Why would the pass manager need to know about rollbacks? Shouldn’t it be the responsibility of the pass using checkpointing to do so if needed?

This is true, you can’t just go ahead and use whatever existing code is available, which is why the scope of checkpointing needs to be restricted. Regarding ValueHandles, and any limitations that may be out of scope, I think we need to warn the user by triggering a crash.

In general the user’s datastructures won’t be affected because checkpointing maintains the pointers. The only structures that will missbehave are those tracking the destruction of objects. I don’t think there is a way around it in any checkpointing scheme, so that would have to be clearly documented so that the user is warned about it. I don’t think though that this is a major concern.

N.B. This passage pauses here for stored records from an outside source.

| formula | space group | method | volume [Å³/atom] | measured |
|---|---|---|---|---|
| LuHfIr$_2$ | Fm$\bar{3}$m | DFT-PBE | 18.3 | - |
| BaP2N4 | Ama2 | DFT-r2SCAN | 13.1 | - |
| NaPH$_2$ | Fddd | DFT-r2SCAN | 20.4 | - |
| tetragonal InTe | I4/mcm | DFT-r2SCAN | 33.3 | InTe (Fm-3m): volume = 29.22 Å³/atom (diffraction) |
| YCrGeO$_5$ | C2/c | r2SCAN+U | 11.7 | - |
| CaNiSn$_3$ | I4mm | DFT-r2SCAN | 23.7 | - |
| K$_2$Ce(PO$_4$)$_2$ | I4$_1$/amd | DFT-r2SCAN | 16.0 | volume = 15.86 Å³/atom (diffraction) |
| VWCl5 | Cm | r2SCAN+U | 24.4 | - |
| AgCd | P31m | DFT-r2SCAN | 18.7 | AgCd (Pm-3m): volume = 18.46 Å³/atom (diffraction) |
| L12 Pt$_3$Zn | Pm$\bar{3}$m | DFT-PBE | 15.2 | volume = 14.75 Å³/atom (diffraction) |
| NbV$_4$O$_5$ | I4/m | r2SCAN+U | 11.2 | - |
| Y$_2$Fe$_8$Co$_9$ | P6/mmm | DFT-r2SCAN | 13.2 | - |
First-principles data

Task: estimate the PET-OMAD-S (machine-learned potential) result for PbCdSe2 (Cm).
Answer: lowest optical phonon frequency at Γ (imaginary shown as negative) 37.97 1/cm

Task: estimate the PBEsol result for Sr2ZrSnO6 (Fm-3m).
Answer: lowest optical phonon frequency at Γ (imaginary shown as negative) -168.9 1/cm

Task: estimate the MACE-MPA-0 (machine-learned potential) result for SnSiS4 (F-43m).
Answer: lowest optical phonon frequency at Γ (imaginary shown as negative) -134.6 1/cm

Task: estimate the SevenNet-0+D3(BJ) (machine-learned potential) result for AgLaO2 (R-3m).
Answer: lowest optical phonon frequency at Γ (imaginary shown as negative) 59.82 1/cm

Q: What does vdW-DF-cx give for TiS2 (P-3m1)?
A: The lowest optical phonon frequency at Γ (imaginary shown as negative) is 152.0 1/cm.

Task: estimate the PBE result for trigonal barium silicide.
Answer: lowest optical phonon frequency at Γ (imaginary shown as negative) 136.1 1/cm

Task: estimate the MACE-MPA-0 (machine-learned potential) result for BaCaYAsO6 (F-43m).
Answer: lowest optical phonon frequency at Γ (imaginary shown as negative) -139.9 1/cm

Task: estimate the PET-OMat-S (machine-learned potential) result for AuAg5Cl6 (R3).
Answer: lowest optical phonon frequency at Γ (imaginary shown as negative) -45.77 1/cm

Q: What does PET-OMAD-S (machine-learned potential) give for Hf4Ta2CN5 (P-3m1)?
A: The lowest optical phonon frequency at Γ (imaginary shown as negative) is 55.19 1/cm.

Q: What does PBE give for tetragonal BaTiO3 (P4mm)?
A: The lowest optical phonon frequency at Γ (imaginary shown as negative) is -132.0 1/cm, the ε∞ (isotropic average) is 5.825, the n∞ (orientational average) is 2.413 and the birefringence Δn (ne − no) is -0.223.
Measurements on BaTiO3 (P4mm) find an electronic permittivity of 5.8 (square of refractive index), a refractive index of 2.365 (at 546 nm) and a size of the birefringence of 0.07 (single crystal).

Q: What does MACE-MPA-0 (machine-learned potential) give for In3P2As (Cm)?
A: The lowest optical phonon frequency at Γ (imaginary shown as negative) is 51.93 1/cm.

Task: estimate the PBEsol result for B2 AuZn (Pm-3m) (+1% isotropic strain within the (001) plane).
Answer: lowest optical phonon frequency at Γ (imaginary shown as negative) 138.7 1/cm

Simulation summary

compound & symmetry & system & lab value & theory & remark & result \\
\hline
Pb2MgWO6 (lead magnesium tungsten oxide) & Pa-3, cubic & - & - & r²SCAN & - & ΔHf -2.09 eV atom⁻¹ \\
MgInAl2As3Se & Pmm2, orthorhombic & - & - & HSE & - & theoretical min. direct gap 1.80 eV; bandgap calculated with spin–orbit coupling (SOC) 1.71 eV; mass per unit volume 4.11 g cm⁻³; energy relative to competing phases 75 meV atom⁻¹ \\
Y4Ni3ZrO14 & R-3m & - & - & r²SCAN+U & - & mean atomic volume 11.3 A^3/atom \\
Al3AsP2 & I-4m2, tetragonal & carriers: electrons & - & full matrix elements in PBEsol, on HSE06's bands & - & mobility of electrons from a full-matrix-element calculation 620 cm2/V·s \\
Sr4Ta3VO12 (strontium tantalum vanadium oxide) & I41/a, tetragonal & - & - & r²SCAN & the magnetic order is undecided & maximum on-site magnetic moment 1.90 μ_B; volume magnetization μ0M 0.00 T \\
beta-Sr2SiO4 & P21/c, monoclinic & - & formation enthalpy = -2329 kJ/mol (monoclinic) & r²SCAN & - & ΔHf -3.30 eV atom⁻¹ \\
SrZnOTe & P63mc, hexagonal & carriers: holes & - & PBEsol, with the gap widened to HSE06's & - & ion-clamped dielectric constant (Eg increased to the HSE06 value) 5.5; ε_static (Eg widened to the HSE06 value) 12.0 \\
ScBO3 & Cmcm, orthorhombic & - & ScBO3 (R-3c): volume = 9.93 Å³/atom (diffraction) & r²SCAN & - & mean atomic volume 10.4 A^3/atom \\
chalcopyrite BeSiAs2 & - & - & - & r²SCAN & - & κL along a at 300 K (BTE, r2SCAN) 123.16 W/(m K); r2SCAN lattice thermal conductivity κL in the b direction at 300 K from the phonon Boltzmann equation 123.16 W/(m K); κph ∥ c (300 K, BTE, r2SCAN) 124.72 W/(m K); Λ at κ_cum/κL = 0.5 (r2SCAN phonon BTE, 300 K) 383.0 nm; isotope-pure κph at T = 300 K, averaged over directions (BTE, r2SCAN) 124.88 W/(m K); relative weight of four-phonon processes in the scattering of heat-conducting phonons at 300 K (r2SCAN Boltzmann transport) 14.0 % \\
Na5Tb4Si4O16F & I-4, tetragonal & - & - & r²SCAN & - & mean atomic volume 12.1 A^3/atom \\
Ag2NiTeO6 & Imma, orthorhombic & - & - & r²SCAN+U & - & mass per unit volume 6.63 g cm⁻³; energy relative to competing phases 104 meV atom⁻¹; N(EF) 0.19 per eV per atom \\
MnFeNi2B4 & Pm & (100) surface & - & r²SCAN & - & E_surf 2.26 J m-2 \\
YAuTe2 (yttrium gold telluride) & P3m1, trigonal & temperature: 900, bands: hse06, carriers: holes, doping: 19 & - & AMSET without the carriers' screening of phonons (r²SCAN's bands fitted to HSE06's, with spin-orbit coupling) & - & AMSET-calculated hole mobility μh at 900 K 28 cm2/V·s; hole mobility μh at 900 K along the second-highest-mobility axis (AMSET) 24 cm2/V·s; POP share of the total hole scattering rate at 900 K (pure crystal) 95 %; hole POP scattering rate at 900 K (undoped crystal) 132.8 per ps; AMSET carrier mobility at a p-type doping level of 10¹⁹ cm⁻³ and T = 900 K 27 cm2/V·s; AMSET electrical conductivity at 900 K for a hole concentration of 10¹⁹ cm⁻³ 43 S/cm \\
As2Te2Se & P21/c, monoclinic & - & As2Te2Se (amorphous): optical gap = 0.83 eV (298 K, photon energy where absorption coefficient is about 8 cm-1, optical transmission) & HSE & - & theoretical Eg 1.45 eV \\
Sn4PS2Cl & C2, monoclinic & (110) slab & - & r²SCAN+rVV10 & - & E_surf 0.38 J m-2 \\
TlCu3In7Te12I & R3, rhombohedral & (10-11) slab & - & r²SCAN+rVV10 & may be polar & E_surf 0.44 J m-2 \\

We have two ways to make sure we don’t end up in an unstable state:

  • Using expensive checks that compare the IR after rollback against the saved one and warn the user if it they differ, and
  • Triggering assertions when a feature is about to be used that is not being handled, like in such things like ValueHandles.

I don’t understand this point. Why would downstream users need to implement rollback support? If they have made changes to the IR core and have decided not to use checkpointing in their own passes, they won’t need to support it. Checkpointing is off by default.

This can be fixed. Checkpointing just needs to track the index of the use and make sure it gets inserted at the right place on rollback. This may be expensive, but the user could opt-out if needed. Checkpointing is already doing similar tracking for other changes, so that things remain in their original order.